Sweden fulfils the criterion on the convergence of long-term interest rates. The average long-term interest rate in Sweden in the year to April 2016 was 0.8%, well below the reference value of 4.0%. Swedish long-term interest rates continued declining in 2014, reaching an all-time low of 0.3% in April 2015, before recovering somewhat by early-2016. The spread vis-à-vis the German benchmark bond narrowed since early 2014 owing to a partial reversal of safe-haven flows from the euro area at the height of the crisis. The spread stood at some 68 basis points at the end of April 2016.

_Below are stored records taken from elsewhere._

H 2.436 8.665 12.916
C 8.729 9.358 12.893
C 2.516 9.793 12.852
Si -1.651 10.496 12.922
Si 4.236 10.527 12.933
C 7.101 0.823 12.986
C 3.389 3.899 13.036
C 9.648 4.01 13.05
Ti 1.193 4.059 13.028
Si 9.347 5.828 13.072
C -0.902 6.574 13.145
C 4.968 6.558 13.171
C 6.257 3.628 13.383
Si 7.107 10.112 13.498
H 8.939 8.51 13.591
Si 5.825 1.861 13.703
C 1.734 6.056 13.659
C 7.763 6.175 13.745
C 5.448 9.404 13.723
C -0.444 9.528 13.869
Si 1.158 10.392 13.95
H 10.086 3.758 14.03
C 10.534 0.357 14.146
H 3.766 3.72 14.06
C 4.499 0.717 14.217
Si 0.059 1.47 14.23
H 5.913 4.315 14.168
H -0.535 6.332 14.155
H 5.316 6.37 14.2
H 9.581 0.686 14.582
H 3.548 1.135 14.578
C 0.458 3.157 14.624
H 7.436 5.789 14.713
H 1.544 6.374 14.69
H 5.156 8.996 14.702
H -0.845 9.093 14.796
H 0.08 3.652 15.529

A slab (C17H17Si48Ti24), relaxed in rev-vdW-DF2 with the first 30 atoms held:
106
Lattice="11.8869 0 0 -3.2621 11.4608 0 0 0 22.5" pbc="T T F"
Si 0.07 2.651 6
Si 6.014 2.651 6
Si 2.945 6.471 6
Si 8.889 6.471 6
Si -0.123 10.292 6
Si 5.82 10.292 6
Si 3.042 1.896 6.934
Si 8.986 1.896 6.934
Si -0.026 5.716 6.934
Si 5.917 5.716 6.934
Si 2.849 9.536 6.934
Si 8.792 9.536 6.934
Ti 5.072 0.384 7.256
Ti 11.016 0.384 7.256
Ti 2.004 4.204 7.256
Ti 7.947 4.204 7.256
Ti -1.065 8.024 7.256
Ti 4.879 8.024 7.256
Ti -0.968 3.448 8.19
Ti 4.975 3.448 8.19
Ti 1.907 7.269 8.19
Ti 7.85 7.269 8.19
Ti -1.162 11.089 8.19
Ti 4.782 11.089 8.19
Si 1.062 1.936 8.512
Si 7.005 1.936 8.512
Si 3.937 5.757 8.512
Si 9.88 5.757 8.512
Si 0.868 9.577 8.512
Si 6.812 9.577 8.512
Si 4.015 1.21 9.433
Si 9.938 1.205 9.422
Si 0.865 5.041 9.427
Si -2.081 8.843 9.414
Si 3.809 8.821 9.447
Si 6.867 5.05 9.518
Si 2.898 3.419 9.625
Si 2.722 11.038 9.598
Si 8.879 3.44 9.721
Si 8.717 11.085 9.696
Si -0.157 7.3 9.81
Si 5.77 7.256 9.791
Si 2.833 6.451 10.518
Si -0.141 2.535 10.564
Si 5.823 2.728 10.561
Si 8.811 6.478 10.662
Si 5.581 10.304 10.685
Si -0.226 10.403 10.697
Ti 7.73 8.765 10.831
Ti 7.879 1.205 10.937
Ti 1.986 1.212 11.05
Ti 1.803 8.796 11.018
Ti -0.963 4.879 11.351
Ti 4.941 5.014 11.458
Ti 5.276 0.392 11.818
Ti 10.804 0.381 11.809
Ti 1.881 4.248 11.818
Ti 7.886 4.222 12.006
Ti -1.375 8.385 12.019
Si 0.737 6.675 12.119
Si 3.862 2.632 12.242
Ti 4.239 8.306 12.201
Si 6.763 6.925 12.351
C 8.605 9.655 12.745
Si 6.695 9.601 12.817
C 2.644 10.043 12.932
Si 0.752 10.08 12.915
Si -1.834 10.862 12.931
Si 9.164 2.065 13.13
Si 0.394 2.225 13.086
C 0.396 4.059 13.129
C 6.203 4.062 13.093
C 5.074 6.636 13.107
C 2.179 7.374 13.058
Si 4.302 11.197 13.141
Si 6.564 2.206 13.226
C 3.403 4.238 13.184
Si 9.459 5.848 13.168
C -0.82 6.699 13.2
C 1.834 1.159 13.316
C 9.564 3.959 13.274
C 4.823 1.581 13.449
C 10.781 1.255 13.626
Si 3.378 6.078 13.662
C 7.833 6.289 13.677
H 8.659 9.159 13.747
C -0.711 9.662 13.807
C 5.197 9.682 13.769
H 1.824 7.884 13.978
H 2.696 9.608 13.95
H 2.604 1.32 14.076
H 5.885 4.438 14.075
H 0.22 4.515 14.112
H 5.457 6.496 14.138
H 3.774 3.907 14.17
H 10.095 3.932 14.241
H -0.401 6.632 14.223
C 7.817 1.303 14.254
H 4.513 1.478 14.497
H 7.446 5.891 14.621
H 10.837 0.986 14.69
H 5.055 9.369 14.812
H -0.86 9.389 14.855
H 7.891 1.28 15.353
C 3.249 6.302 15.458
H 2.431 5.739 15.955

A slab (C17H17Si48Ti24), relaxed in rev-vdW-DF2 with the first 30 atoms held:
106
Lattice="11.8869 0 0 -3.2621 11.4608 0 0 0 22.5" pbc="T T F"
Si 0.07 2.651 6
Si 6.014 2.651 6
Si 2.945 6.471 6
Si 8.889 6.471 6
Si -0.123 10.292 6
Si 5.82 10.292 6
Si 3.042 1.896 6.934
Si 8.986 1.896 6.934
Si -0.026 5.716 6.934
Si 5.917 5.716 6.934
Si 2.849 9.536 6.934
Si 8.792 9.536 6.934
Ti 5.072 0.384 7.256
Ti 11.016 0.384 7.256
Ti 2.004 4.204 7.256
Ti 7.947 4.204 7.256
Ti -1.065 8.024 7.256
Ti 4.879 8.024 7.256
Ti -0.968 3.448 8.19
Ti 4.975 3.448 8.19
Ti 1.907 7.269 8.19
Ti 7.85 7.269 8.19
Ti -1.162 11.089 8.19
Ti 4.782 11.089 8.19
Si 1.062 1.936 8.512
Si 7.005 1.936 8.512
Si 3.937 5.757 8.512
Si 9.88 5.757 8.512
Si 0.868 9.577 8.512
Si 6.812 9.577 8.512
Si 4.015 1.21 9.43
Si 9.938 1.205 9.421
Si 0.86 5.042 9.421
Si -2.082 8.844 9.415
Si 3.81 8.819 9.448
Si 6.865 5.049 9.521
Si 2.897 3.415 9.621
Si 2.724 11.036 9.6
Si 8.879 3.441 9.723
Si 8.717 11.086 9.697
Si -0.156 7.303 9.81
Si 5.768 7.256 9.792
Si 2.836 6.451 10.518
Si -0.142 2.536 10.565
Si 5.823 2.73 10.562
Si 8.81 6.479 10.665
Si 5.588 10.309 10.686
Si -0.228 10.4 10.694
Ti 7.728 8.763 10.833
Ti 7.88 1.205 10.934
Ti 1.985 1.212 11.048
Ti 1.809 8.797 11.02
Ti -0.966 4.885 11.349
Ti 4.944 5.014 11.468
Ti 5.269 0.4 11.812
Ti 10.808 0.385 11.81
Ti 1.867 4.248 11.807
Ti 7.887 4.224 12.011
Ti -1.373 8.384 12.019
Si 0.736 6.679 12.116
Si 3.854 2.615 12.239
Ti 4.245 8.288 12.213
Si 6.756 6.922 12.356
Si 6.699 9.606 12.819
C 8.607 9.653 12.75
C 2.65 10.037 12.919
Si 0.754 10.091 12.911
Si -1.833 10.862 12.935
C 2.19 7.379 13.043
Si 9.165 2.067 13.128
Si 0.398 2.229 13.09
C 0.405 4.062 13.136
C 6.209 4.052 13.104
C 5.061 6.624 13.144
Si 4.303 11.191 13.128
Si 6.565 2.199 13.223
C 3.407 4.209 13.156
Si 9.464 5.851 13.174
C -0.815 6.7 13.203
C 1.837 1.16 13.316
C 9.57 3.962 13.275
C 4.824 1.566 13.451
C 10.783 1.259 13.627
Si 3.336 6.034 13.649
C 7.835 6.291 13.679
H 8.663 9.153 13.75
C -0.705 9.663 13.805
C 5.2 9.682 13.772
H 2.688 9.617 13.944
H 1.826 7.878 13.967
H 2.605 1.319 14.079
H 5.887 4.42 14.087
H 0.263 4.521 14.122
H 5.484 6.441 14.147
C 7.82 1.295 14.248
H 3.702 3.895 14.176
H 10.109 3.933 14.238
H -0.379 6.616 14.219
H 4.515 1.488 14.501
H 7.454 5.884 14.622
H 10.839 0.999 14.693
H 5.079 9.409 14.828
H -0.851 9.382 14.851
H 7.893 1.268 15.346
C 2.8 5.987 15.381
H 3.35 6.636 16.095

Additional factors have also been examined, including balance of payments developments and integration of markets. The surplus on Sweden's external balance has been relatively stable at around 6% since 2010. Sweden's economy is integrated with the euro area through trade and investment linkages. On the basis of selected indicators relating to the business environment, Sweden performs better than most euro-area Member States. Sweden's financial sector is well integrated into the EU financial sector, especially through inter-linkages in the Nordic-Baltic financial cluster. In the context of the Macroeconomic Imbalance Procedure, Sweden was subject to an in-depth review in 2016, which found that Sweden continues to experience macroeconomic imbalances.